Loophole-free Bell tests for quantum nonlocality and long-distance secure communication require photodetection efficiencies beyond a threshold etacrit that depends on the Bell inequality and the noise affecting the entangled state received by the distant parties. Most calculations of etacrit assume that the noise is random and can be modeled as white noise. However, most sources suffer from colored noise. Indeed, since entangled states are usually created as a superposition of two possible deexcitation paths, a partial distinguishability between the two processes leads to the appearance of colored noise in the generated state. Recently, there was a proposal for a loophole-free Bell test [A. Cabello and F. Sciarrino, Phys. Rev. X 2, 021010 (2012)], where a specific colored noise appears as a consequence of the precertification of the photon's presence through single-photon spontaneous parametric down-conversion.
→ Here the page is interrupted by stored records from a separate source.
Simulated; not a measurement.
{"formula": "Ba3Zr2S7", "space_group": "P4_2/mnm", "property": "relaxed structure and ground state", "method": {"name": "revPBE", "program": "dft", "in_general": "The crystal is relaxed with density functional theory in a plane-wave PAW code, using revPBE, a GGA functional, with spin. DFT starts from a learned potential's guess (PET-MAD or PET-OMat) where that lies near the starting structure, and from the starting structure too where the guess goes far. A few collinear magnetic orders are tried wherever a moment survives, and the relaxation keeps the starting symmetry unless such an order lowers it. All this is at 0 K, for perfectly ordered crystals, without zero-point energy, spin–orbit coupling, a Hubbard U or long-range dispersion forces."}, "values": {"volume_Å3_per_atom": 27.7, "density_g_per_cm3": 4.09, "formation_energy_eV_per_atom": -1.845, "band_gap_eV": 0.89, "least_direct_gap_eV": 1.03, "magnetic_order": "none"}, "structure": {"cell": {"a": 7.2, "c": 25.644}, "sites": [["Ba", "4f", 0.2448, 0.2448, 0], ["Ba", "8j", 0.2663, 0.2663, 0.1811], ["Zr", "8j", 0.251, 0.251, 0.4], ["S", "4e", 0, 0, 0.1134], ["S", "4e", 0, 0, 0.4182], ["S", "4g", 0.2055, 0.7945, 0], ["S", "8h", 0, 0.5, 0.0961], ["S", "8j", 0.2128, 0.2128, 0.3025]], "relaxed_in": "revPBE", "starting_structure": "a measured one from the Crystallography Open Database", "before_relaxation": {"space_group": "P4_2/mnm", "cell": {"a": 7.057, "c": 25.371}, "sites": [["Ba", "4f", 0.2462, 0.2462, 0], ["Ba", "8j", 0.2605, 0.2605, 0.1815], ["Zr", "8j", 0.2503, 0.2503, 0.4002], ["S", "4e", 0, 0, 0.1089], ["S", "4e", 0, 0, 0.4159], ["S", "4g", 0.2141, 0.7859, 0], ["S", "8h", 0, 0.5, 0.0955], ["S", "8j", 0.2218, 0.2218, 0.302]]}}, "measured": ["Measured at 153 K: a = 7.057 Å and c = 25.371 Å (Hung et al., Acta Crystallographica C, 1997; COD 2006288). The relaxed volume is 5.2% larger. In the measured cell, the relaxed fractional coordinates put every atom within 0.12 Å of its measured place."], "notes_on_the_results": {"notes": ["Relaxed Ba₃Zr₂S₇: space group P4_2/mnm, 48 atoms in the primitive cell, 27.70 Å³ per atom, 4.09 g/cm³", "Neighbours: Ba1 has 12 S at 3.25 to 3.97 Å [BaS₁₂ cuboctahedron]. Ba2 has 9 S (7 at 3.16 to 3.49 and 2 at 4.01 Å). Zr has 6 S at 2.53 to 2.60 Å [ZrS₆ octahedron]. S1 and S3 have 2 Zr at 2.56 to 2.60 Å (160 to 165° apart) and 4 Ba (2 at 3.22 to 3.25 and 2 at 3.83 to 3.97 Å). S2 and S4 have 2 Zr at 2.55 to 2.60 Å (159 to 176° apart) and 4 Ba at 3.34 to 3.54 Å. S5 has 1 Zr at 2.53 Å and 5 Ba (1 at 3.16, 2 at 3.25 and 2 at 4.01 Å).", "Formation energy: −1.845 eV per atom, from bcc Ba (space group Im-3m), hcp Zr (space group P6_3/mmc) and orthorhombic S₈ (space group Fddd).", "Magnetism: no moments survive from a start with parallel spins.", "Band gap (revPBE): 0.89 eV, indirect, from M to Γ. The least direct gap is 1.03 eV, at Γ."]}, "run_times": {"this_calculation": ["The learned potential PET-MAD, first guess at the structure, which DFT may not use (48 atoms): 22 s on 4 vCPUs (AMD EPYC).", "revPBE single point, 3 runs (48 atoms): from 13 s (32 k-points) to 26 s (16 k-points, spin-polarised) on 16 vCPUs (Intel Xeon), summing to 62 s.", "revPBE relaxation (48 atoms, 16 k-points, 6 steps): 46 s on 16 vCPUs (AMD EPYC).", "revPBE single point with band energies, 2 runs (48 atoms, 18 k-points): 19 s (bands at 24 k-points) and 31 s (bands at 6 k-points) on 16 vCPUs.", "Together these used 44 vCPU-minutes."]}}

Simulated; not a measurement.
{"formula": "Ca2Mg2Zn", "space_group": "R-3m", "property": "Bader charges", "method": {"name": "r²SCAN, with Bader's analysis of the density", "program": "our DFT code", "known_error": "In our tests on over 100 crystals, our DFT code's and VASP's mean charges of an element differed by 0.01 e in the median, and by about 0.3 e at most, in perchlorates, where our DFT code's match a calculation with all the electrons."}, "notes": ["A Bader charge is not an oxidation state: in a salt it's usually smaller, and in an alloy it also counts how the atoms share the space.", "Our own script averages the atoms' charges, and gives any maximum of the density on a bond between two like atoms of a non-metal or metalloid to those atoms.", "Electrons between the atoms, as in an electride, count as an atom's unless the density has a maximum there."], "structure": {"cell": {"a": 5.322, "c": 16.459}, "sites": [["Ca", "6c", 0, 0, 0.3895], ["Mg", "6c", 0, 0, 0.1684], ["Zn", "3a", 0, 0, 0]], "relaxed_in": "r²SCAN", "starting_structure": "a calculated one from the Alexandria database"}, "values": {"mean_charges_e": {"Ca": 1.23, "Mg": -0.23, "Zn": -2.0}, "mean_basin_volumes_Å3": {"Ca": 17.5, "Mg": 28.8, "Zn": 42.0}}, "ground_state": {"method": "r²SCAN", "program": "our DFT code", "energy_above_hull_meV_per_atom": 67, "magnetic_order": "none"}, "run_times": {"this_property": ["Our DFT code, r²SCAN single point with Bader charges (5 atoms, 675 k-points): 14 s on 4 vCPUs (Intel Xeon)."]}}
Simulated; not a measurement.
{"formula": "Ba2Fe2As4O11", "space_group": "I4/mcm", "property": "electric field gradients and quadrupole couplings", "method": {"name": "r²SCAN+U (U = 2.5 eV on Fe)", "program": "dft", "known_error": "In our tests on 74 crystals, none a known magnet or with a U, 83 quadrupole couplings lay typically 10% from the measured ones, but small ones can be far off, and in four salts with nearly degenerate d orbitals Fe's Mössbauer splittings were mostly 1.6 to 3 times too large."}, "notes": ["The gradients are for atoms at rest. Vzz is the tensor's principal value of largest size. A coupling is the size of eQVzz/h, for the isotope's tabulated quadrupole moment Q (Stone, IAEA, INDC(NDS)-0833, 2021). A site's number counts its element's sites in the structure's order.", "The gradients are those of the magnetic state, whose order, uneven filling of the orbitals or slight distortion can give a site a gradient or an asymmetry that the structure's symmetry forbids. Where it makes a site's atoms differ, the largest is given. An NQR line leaves out the hyperfine field of that order, which would split it.", "The remaining notes are on the crystal's structure and ground state.", "In our tests on oxides, the gap in r²SCAN with a U missed measured ones by 0.5 eV on average, and was about as often too wide as too narrow.", "r²SCAN+U can choose the wrong magnetic order, or give one to a crystal that really has none."], "caution": "Some of these results are doubtful; see the notes after them.", "structure": {"cell": {"a": 8.694, "c": 16.225}, "sites": [["Ba", "8h", 0.1726, 0.6726, 0], ["Fe", "8f", 0, 0, 0.1396], ["As", "16l", 0.1363, 0.6363, 0.3353], ["O", "4a", 0, 0, 0.25], ["O", "8g", 0, 0.5, 0.1168], ["O", "32m", 0.0763, 0.2089, 0.103]], "relaxed_in": "r²SCAN+U (U = 2.5 eV on Fe)", "starting_structure": "a calculated one from the Open Quantum Materials Database"}, "values": {"sites": {"Ba": {"Vzz_1e21_V_per_m2": -4.16, "asymmetry": 0.91, "isotope": "137Ba", "quadrupole_coupling_size_MHz": 23.7, "highest_NQR_line_MHz": 13.4}, "Fe": {"Vzz_1e21_V_per_m2": -1.54, "asymmetry": 0.0}, "As": {"Vzz_1e21_V_per_m2": -26.8, "asymmetry": 0.42, "Vzz_axis": "along c", "isotope": "75As", "quadrupole_coupling_size_MHz": 202, "highest_NQR_line_MHz": 104}, "O1": {"Vzz_1e21_V_per_m2": 4.33, "asymmetry": 0.0, "isotope": "17O", "quadrupole_coupling_size_MHz": 2.68, "highest_NQR_line_MHz": 0.804}, "O2": {"Vzz_1e21_V_per_m2": 10.2, "asymmetry": 0.72, "isotope": "17O", "quadrupole_coupling_size_MHz": 6.31, "highest_NQR_line_MHz": 1.75}, "O3": {"Vzz_1e21_V_per_m2": 9.96, "asymmetry": 0.33, "isotope": "17O", "quadrupole_coupling_size_MHz": 6.17, "highest_NQR_line_MHz": 1.81}}}, "ground_state": {"method": "r²SCAN+U", "program": "dft", "energy_above_hull_meV_per_atom": 0, "magnetic_order": "antiferromagnetic"}, "notes_on_the_results": {"notes": ["By Löwdin's projections, As's p orbital along the axis of Vzz holds 1.02 electrons, and the two across it 0.60 each on average. These counts move charge from anions to cations, so they compare only between sites with like neighbours, and to about 0.03 electron. In our tests such counts followed large changes of a gradient, but not always those of about 10%.", "Where the asymmetry is near 1, Vzz's sign and axis say little."]}, "run_times": {"this_property": ["r²SCAN+U single point with electric field gradients (76 atoms, 36 k-points, spin-polarised): 83 s on 16 vCPUs (AMD EPYC).", "r²SCAN+U single point (76 atoms, 36 k-points, spin-polarised): 2.8 min on 16 vCPUs (AMD EPYC).", "Together these used 67 vCPU-minutes."]}}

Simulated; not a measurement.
{"formula": "La2O3", "space_group": "Ia-3", "property": "relaxed structure and ground state", "method": {"name": "MS2", "program": "VASP 6.6.1", "in_general": "The crystal is relaxed with density functional theory in VASP, a plane-wave PAW code, using MS2, a meta-GGA functional, with spin. DFT starts from a learned potential's guess (PET-MAD or PET-OMat) where that lies near the starting structure, and from the starting structure too where the guess goes far. A few collinear magnetic orders are tried wherever a moment survives, and the relaxation keeps the starting symmetry unless such an order lowers it. All this is at 0 K, for perfectly ordered crystals, without zero-point energy, spin–orbit coupling, a Hubbard U or long-range dispersion forces. VASP gives the energies, forces and stresses, and our own optimiser moves the atoms and the cell, with the stress corrected for the finite cutoff. In our tests, runs on one structure settled in states up to 0.17 eV per atom apart, and volumes were up to 8% too small."}, "values": {"volume_Å3_per_atom": 18.08, "density_g_per_cm3": 5.98, "formation_energy_eV_per_atom": -3.5, "band_gap_eV": 3.72, "least_direct_gap_eV": 3.87, "magnetic_order": "none"}, "structure": {"cell": {"a": 11.31}, "sites": [["La", "8a", 0, 0, 0], ["La", "24d", 0.2787, 0, 0.25], ["O", "48e", 0.1026, 0.1393, 0.6281]], "relaxed_in": "MS2", "starting_structure": "a calculated one from the Materials Project", "before_relaxation": {"space_group": "Ia-3", "cell": {"a": 11.36}, "sites": [["La", "8a", 0, 0, 0], ["La", "24d", 0.2785, 0, 0.25], ["O", "48e", 0.1021, 0.1395, 0.6283]]}}, "measured": ["Measured at an unlisted temperature: a = 11.420 Å (Bommer, Zeitschrift für anorganische und allgemeine Chemie 241, 273, 1939; COD 1537842). Cells that old were often given in kX units, and so may be 0.2% too short. The relaxed volume is 2.9% smaller. Only the cell is compared, since that entry's coordinates are uncertain."], "notes_on_the_results": {"notes": ["Relaxed La₂O₃: space group Ia-3, 40 atoms in the primitive cell, 18.08 Å³ per atom, 5.98 g/cm³", "Neighbours: La1 has 6 O at 2.43 Å [LaO₆ octahedron, angles 78 to 102°]. La2 has 6 O (2 at 2.40, 2 at 2.41 and 2 at 2.49 Å). O has 4 La at 2.40 to 2.49 Å. The shortest La–La distance is 3.78 Å.", "Formation energy: −3.500 eV per atom, from double hcp La (space group P6_3/mmc) and O₂ molecules.", "Magnetism: no moments survive from a start with parallel spins.", "Band gap (MS2): 3.72 eV, indirect, from H to Γ. The least direct gap is 3.87 eV, at Γ."]}, "run_times": {"this_calculation": ["The learned potential PET-MAD, first guess at the structure, which DFT may not use (40 atoms): 15 s on 4 vCPUs (AMD EPYC).", "VASP, MS2 single point (40 atoms, 2×2×2 k-mesh, spin-polarised, light settings): 85 min on 4 vCPUs (AMD EPYC).", "VASP, MS2 single point (40 atoms, 3×3×3 k-mesh): 11 min on 16 vCPUs (AMD EPYC).", "The learned potential PET-OMat, finite-difference Hessian to precondition DFT's relaxation (40 atoms): 10 s on 4 vCPUs (Intel Xeon).", "VASP, MS2 relaxation (40 atoms, 2×2×2 k-mesh, 3 steps): 13 min on 16 vCPUs (Intel Xeon).", "VASP, MS2 single point with band energies (40 atoms, 3×3×3 k-mesh, bands at 40 k-points): 46 min on 16 vCPUs (AMD EPYC).", "Together these used 24 vCPU-hours."]}}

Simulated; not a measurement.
{"formula": "V3Si", "space_group": "Pm-3n", "property": "relaxed structure and ground state", "method": {"name": "B3LYP", "program": "dft", "in_general": "The crystal is relaxed with density functional theory in a plane-wave PAW code, using B3LYP, a hybrid functional that was fitted to molecules, with a fifth of exact exchange, with spin. DFT starts from a learned potential's guess (PET-MAD or PET-OMat) where that lies near the starting structure, and from the starting structure too where the guess goes far. A few collinear magnetic orders are tried wherever a moment survives, and the relaxation keeps the starting symmetry unless such an order lowers it. All this is at 0 K, for perfectly ordered crystals, without zero-point energy, spin–orbit coupling, a Hubbard U or long-range dispersion forces. Here r²SCAN relaxes each crystal first and searches its magnetic orders. B3LYP then relaxes it again on a coarser k-mesh, and its energy is corrected to the usual mesh by the change that r²SCAN shows between the two. In HSE06, where we tested it, that leaves an error of about 2 meV per atom in an insulator, and up to 20 in a metal. Where both functionals give a crystal no moments and a gap of over 0.15 eV, and r²SCAN shows that the coarser mesh displaces its structure, that is corrected in the same way."}, "notes": ["B3LYP began from r²SCAN's result, and ran on a coarser k-mesh. Its energy is corrected to the usual mesh by the change that r²SCAN shows between the two, which in a metal leaves it uncertain by 5 to 20 meV per atom."], "values": {"volume_Å3_per_atom": 13.01, "density_g_per_cm3": 5.77, "band_gap_eV": 0.0, "magnetic_order": "ferromagnetic", "net_spin_moment_μB_per_formula_unit": 0.36, "largest_atomic_spin_moment_μB": 0.08}, "structure": {"cell": {"a": 4.704}, "sites": [["V", "6c", 0.25, 0, 0.5], ["Si", "2a", 0, 0, 0]], "relaxed_in": "B3LYP", "starting_structure": "a measured one from the Crystallography Open Database", "before_relaxation": {"space_group": "Pm-3n", "cell": {"a": 4.732}, "sites": [["V", "6c", 0.25, 0, 0.5], ["Si", "2a", 0, 0, 0]]}}, "measured": ["Measured at an unlisted temperature: a = 4.732 Å (Kitchingman et al., Journal of Applied Crystallography 12, 473, 1979; COD 2300555). The relaxed volume is 1.8% smaller."], "notes_on_the_results": {"notes": ["Relaxed V₃Si: space group Pm-3n, 8 atoms in the primitive cell, 13.01 Å³ per atom, 5.77 g/cm³", "Neighbours: V has 10 V (2 at 2.35 and 8 at 2.88 Å) and 4 Si at 2.63 Å. Si has 12 V at 2.63 Å [icosahedron].", "Formation energy: −0.426 eV per atom, from bcc V (space group Im-3m) and Si (space group Fd-3m).", "Magnetism: ferromagnetic, with a net moment of 0.36 μB per formula unit (μ₀M = 0.081 T). The moments within atomic spheres, whose radii are about 0.4 of each atom's shortest bond and so grow with it, are V 0.08 μB. This order is the lowest that a search in r²SCAN found from ten collinear starts. In r²SCAN itself, the best order with opposed spins lies 3.8 meV per V above parallel spins.", "r²SCAN had relaxed the crystal to 12.79 Å³ per atom.", "Band gap (B3LYP): none, so it is a metal."]}, "run_times": {"this_calculation": ["r²SCAN single point, 15 runs (8 atoms): from 2 s (108 k-points) to 1.9 min (500 k-points, spin-polarised, light settings) on 4 vCPUs, summing to 7.2 min.", "r²SCAN single point, 3 runs (16 atoms, spin-polarised, light settings): from 24 s (6×6×6 k-mesh) to 69 s (250 k-points) on 16 vCPUs (AMD EPYC), summing to 2.1 min.", "r²SCAN relaxation (8 atoms, 500 k-points, spin-polarised, 3 steps): 7 s on 16 vCPUs (AMD EPYC).", "B3LYP single point, 3 runs (8 atoms, 108 k-points): from 17 s to 47 s (spin-polarised) on 16 vCPUs (AMD EPYC), summing to 1.7 min.", "B3LYP relaxation, 2 runs (8 atoms, 108 k-points, 3 steps): 50 s and 1.9 min (spin-polarised) on 16 vCPUs (AMD EPYC).", "Together these used 2.2 vCPU-hours."]}}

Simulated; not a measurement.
{"formula": "SrCaZn2As3", "space_group": "C2/m", "property": "effective masses", "method": {"name": "r²SCAN without spin–orbit coupling or phonons, as the bare bands' conductivity masses, averaged over each edge's carriers at 300 K", "program": "The DFT code and BoltzTraP2 26.3.1", "known_error": "In our tests against HSE06 with spin–orbit coupling, r²SCAN's mean masses were 8% off for the electrons of 12 semiconductors and 13% off for the holes of nine, which were mostly too light."}, "notes": ["A carrier's mass is the harmonic mean over directions.", "The distance to the next band is the least at one k-point, among the states within 0.1 eV of the edge.", "Coordinates of k are in the reciprocal axes of the conventional cell."], "values": {"electron_mass_mₑ": 0.33, "electron_masses_by_direction_mₑ": {"along b": 0.21, "at 2° from the normal to the ab plane": 0.27, "at 2° from a": 1.3}, "electron_density_of_states_mass_mₑ": 0.63, "effective_density_of_conduction_states_at_300_K_per_cm3": 1.2e+19, "conduction_bottom_at": "near k = (0.12, 0, 0.25)", "distance_to_the_next_conduction_band_eV": 0.11, "hole_mass_mₑ": 0.43, "hole_masses_by_direction_mₑ": {"along b": 0.2, "at 13° from the normal to the ab plane": 0.61, "at 13° from a": 4.0}, "hole_density_of_states_mass_mₑ": 1.1, "effective_density_of_valence_states_at_300_K_per_cm3": 2.8e+19, "valence_top_at": "near k = (0.34, 0, 0.24)", "distance_to_the_next_valence_band_eV": 0.29}, "structure": {"cell": {"a": 15.886, "b": 4.252, "c": 11.813, "beta": 126.95}, "sites": [["Sr", "4i", 0.1065, 0, 0.449], ["Ca", "4i", 0.2332, 0, 0.8364], ["Zn", "4i", 0.0883, 0, 0.1475], ["Zn", "4i", 0.4571, 0, 0.1833], ["As", "4i", 0.1177, 0, 0.9623], ["As", "4i", 0.3488, 0, 0.7087], ["As", "4i", 0.4206, 0, 0.3712]], "relaxed_in": "r²SCAN", "starting_structure": "a calculated one, made by putting other elements into a structure from the Materials Project or the Crystallography Open Database and relaxing it with the learned potential PET-OMat"}, "ground_state": {"method": "r²SCAN", "program": "dft", "energy_above_hull_meV_per_atom": 3, "magnetic_order": "none"}, "notes_on_the_results": {"notes": ["The remaining notes are on the crystal's structure and ground state.", "At its size, the gap in r²SCAN is typically 20 to 40% too narrow, by our tests, and can be under half the real one."]}, "run_times": {"this_property": ["r²SCAN single point with band energies, 6 runs (14 atoms, 81 k-points): from 13 s (bands at 55 k-points) to 24 s (bands at 320 k-points) on 16 vCPUs (AMD EPYC), summing to 1.9 min.", "r²SCAN single point with band energies (14 atoms, 81 k-points, bands at 2 k-points): 19 s on 4 vCPUs (AMD EPYC).", "BoltzTraP2, band interpolation and Boltzmann transport (14 atoms, 4 bands, 648 irreducible k-points): 22 s on 4 vCPUs (Intel Xeon).", "Together these used 33 vCPU-minutes."]}}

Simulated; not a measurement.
{"formula": "Ca4Pd3Au", "space_group": "P4/mmm", "property": "Bader charges", "method": {"name": "r²SCAN, with Bader's analysis of the density", "program": "our DFT code", "known_error": "In our tests on over 100 crystals, our DFT code's and VASP's mean charges of an element differed by 0.01 e in the median, and by about 0.3 e at most, in perchlorates, where our DFT code's match a calculation with all the electrons."}, "notes": ["Sites are numbered by element in the order of the structure's list, and are given only where an element's atoms differ by 0.05 e or more.", "A Bader charge is not an oxidation state: in a salt it's usually smaller, and in an alloy it also counts how the atoms share the space.", "Our own script averages the atoms' charges, and gives any maximum of the density on a bond between two like atoms of a non-metal or metalloid to those atoms.", "Electrons between the atoms, as in an electride, count as an atom's unless the density has a maximum there.", "The values leave out spin–orbit coupling."], "values": {"mean_charges_e": {"Ca": 1.35, "Pd": -1.35, "Au": -1.35}, "charges_of_unlike_sites_e": {"Pd1": -1.4, "Pd2": -1.29, "Pd3": -1.36}, "mean_basin_volumes_Å3": {"Ca": 13.6, "Pd": 30.0, "Au": 32.1}}, "structure": {"cell": {"a": 5, "c": 7.056}, "sites": [["Ca", "4i", 0, 0.5, 0.2446], ["Pd", "1a", 0, 0, 0], ["Pd", "1b", 0, 0, 0.5], ["Pd", "1c", 0.5, 0.5, 0], ["Au", "1d", 0.5, 0.5, 0.5]], "relaxed_in": "r²SCAN", "starting_structure": "a calculated one from the Alexandria database"}, "ground_state": {"method": "r²SCAN", "program": "our DFT code", "energy_above_hull_meV_per_atom": 20, "magnetic_order": "none"}, "notes_on_the_results": {"notes": ["The remaining notes are on the crystal's structure and ground state.", "The crystal lies 20 meV per atom above another structure of this formula, one built by analogy with a form of Ca₄Pd₃Cu, in space group Pmm2."]}, "run_times": {"this_property": ["Our DFT code, r²SCAN single point with Bader charges (8 atoms, 490 k-points): 20 s on 4 vCPUs (AMD EPYC)."]}}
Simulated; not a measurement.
{"formula": "C10H24N2O2", "space_group": "P2_1", "property": "band gap under pressure", "method": {"name": "r²SCAN+rVV10, from cells of slightly less and more volume with the shape and atoms relaxed, at 0 K", "program": "dft", "known_error": "In our tests of r²SCAN on nine mostly stiff crystals without moments, the gap's dE/d ln V was on average 1.0 eV from the measured one and its dE/dP 7 meV per GPa, though a soft crystal's error per GPa can be many times that."}, "notes": ["Its molecules, chains or layers are only weakly bound to one another, so the modulus, and any slope per GPa, is rough.", "The remaining notes are on the crystal's structure and ground state.", "In a crystal of molecules, the gap in r²SCAN+rVV10 was typically 35 to 45% narrower than by G₀W₀ in our tests."], "values": {"gap_slope_with_pressure_meV_per_GPa": 172, "gap_slope_with_log_volume_eV": -2.14, "least_direct_gap_slope_with_log_volume_eV": -2.45, "hydrostatic_bulk_modulus_GPa": 12.4}, "structure": {"cell": {"a": 6.976, "b": 7.939, "c": 10.134, "beta": 95.12}, "sites": [["C", "2a", -0.0078, -0.0042, 0.0728], ["C", "2a", 0.05, 0.1376, 0.2971], ["C", "2a", 0.0799, 0.6252, 0.8321], ["C", "2a", 0.2006, 0.6112, 0.5492], ["C", "2a", 0.225, 0.2448, 0.2754], ["C", "2a", 0.2728, 0.6841, 0.4243], ["C", "2a", 0.3336, 1, 0.7634], ["C", "2a", 0.461, 0.2986, 0.7777], ["C", "2a", 0.4681, 0.3281, 0.9267], ["C", "2a", 0.4957, 0.6148, 0.2552], ["H", "2a", 0.0581, 0.2247, 0.482], ["H", "2a", -0.0129, 0.8686, 0.1141], ["H", "2a", 0.0987, 0.0096, 0.3269], ["H", "2a", 0.0953, 0.4962, 0.0221], ["H", "2a", 0.0897, 0.7498, 0.8788], ["H", "2a", 0.1408, 0.0205, 0.0526], ["H", "2a", 0.1248, 0.923, 0.6366], ["H", "2a", 0.1527, 0.4808, 0.5305], ["H", "2a", 0.1586, 0.6772, 0.3428], ["H", "2a", 0.1724, 0.3704, 0.2442], ["H", "2a", 0.2258, 0.5919, 0.8109], ["H", "2a", 0.3004, 0.1911, 0.1944], ["H", "2a", 0.308, 0.8177, 0.4421], ["H", "2a", 0.3219, 0.6077, 0.6252], ["H", "2a", 0.2878, 1.0183, 0.8632], ["H", "2a", 0.3199, 0.3321, 0.7287], ["H", "2a", 0.3557, 0.2585, 0.9718], ["H", "2a", 0.3921, 0.3793, 0.3998], ["H", "2a", 0.3756, 0.5727, 0.1852], ["H", "2a", 0.3797, 0.8686, 0.7559], ["H", "2a", 0.3931, 0.7877, 0.0246], ["H", "2a", 0.4501, 0.4611, 0.9503], ["H", "2a", 0.4338, 0.8811, 0.2636], ["H", "2a", 0.4474, 0.1149, 0.5443], ["O", "2a", 0.1794, 1.0344, 0.6663], ["O", "2a", 0.3499, 0.2572, 0.3922], ["N", "2a", 0.0464, 0.7151, 0.5949], ["N", "2a", 0.4386, 0.5862, 0.3892]], "relaxed_in": "r²SCAN+rVV10", "starting_structure": "a measured one from the Crystallography Open Database"}, "ground_state": {"method": "r²SCAN+rVV10", "program": "dft", "energy_above_hull_meV_per_atom": 105, "band_gap_eV": 5.17, "magnetic_order": "none"}, "notes_on_the_results": {"notes": ["With 2% less and more volume (steps of 0.02 in ln V), and the shape and atoms relaxed, the pressure changes by +0.27 and −0.23 GPa, which is a bulk modulus of 12.4 GPa. Each 1% of volume changes a by 0.14%, b by 0.67% and c by 0.20%, and the angles too.", "The r²SCAN+rVV10 gap changes by +43 meV when squeezed and by −43 meV when stretched, so dE/d ln V is −2.14 eV and dE/dP is 172.2 meV per GPa.", "The least direct gap changes by +49 meV when squeezed and by −49 meV when stretched, so its dE/d ln V is −2.45 eV and its dE/dP is 196.8 meV per GPa.", "The remaining notes are on the crystal's structure and ground state.", "Its volume ends 9% smaller than in the measured structure from which it began. The calculation leaves out thermal and zero-point expansion."]}, "run_times": {"this_property": ["r²SCAN+rVV10 relaxation in a fixed cell, 9 runs (76 atoms, 72 k-points): from 17 s (1 step) to 2.0 min (7 steps) on 16 vCPUs, summing to 9.7 min.", "r²SCAN+rVV10 single point with band energies, 3 runs (76 atoms, 24 k-points, bands at 44 k-points): 13 to 16 s each on 16 vCPUs (AMD EPYC), summing to 42 s.", "Together these used 2.8 vCPU-hours."]}}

Here we obtain etacrit, the optimal quantum states, and the local settings for a loophole-free Bell test as a function of the amount of colored noise. We consider three bipartite Bell inequalities with n dichotomic settings: Clauser-Horne-Shimony-Holt (n=2), I3322 (n=3), and A5 (n=4), both for the case of symmetric efficiencies, corresponding to photon-photon Bell tests, and for the totally asymmetric case, corresponding to atom-photon Bell tests. Remarkably, in all these cases, etacrit is robust against the colored noise. The present analysis can find application in any test of Bell inequalities in which the dominant noise is of the colored type.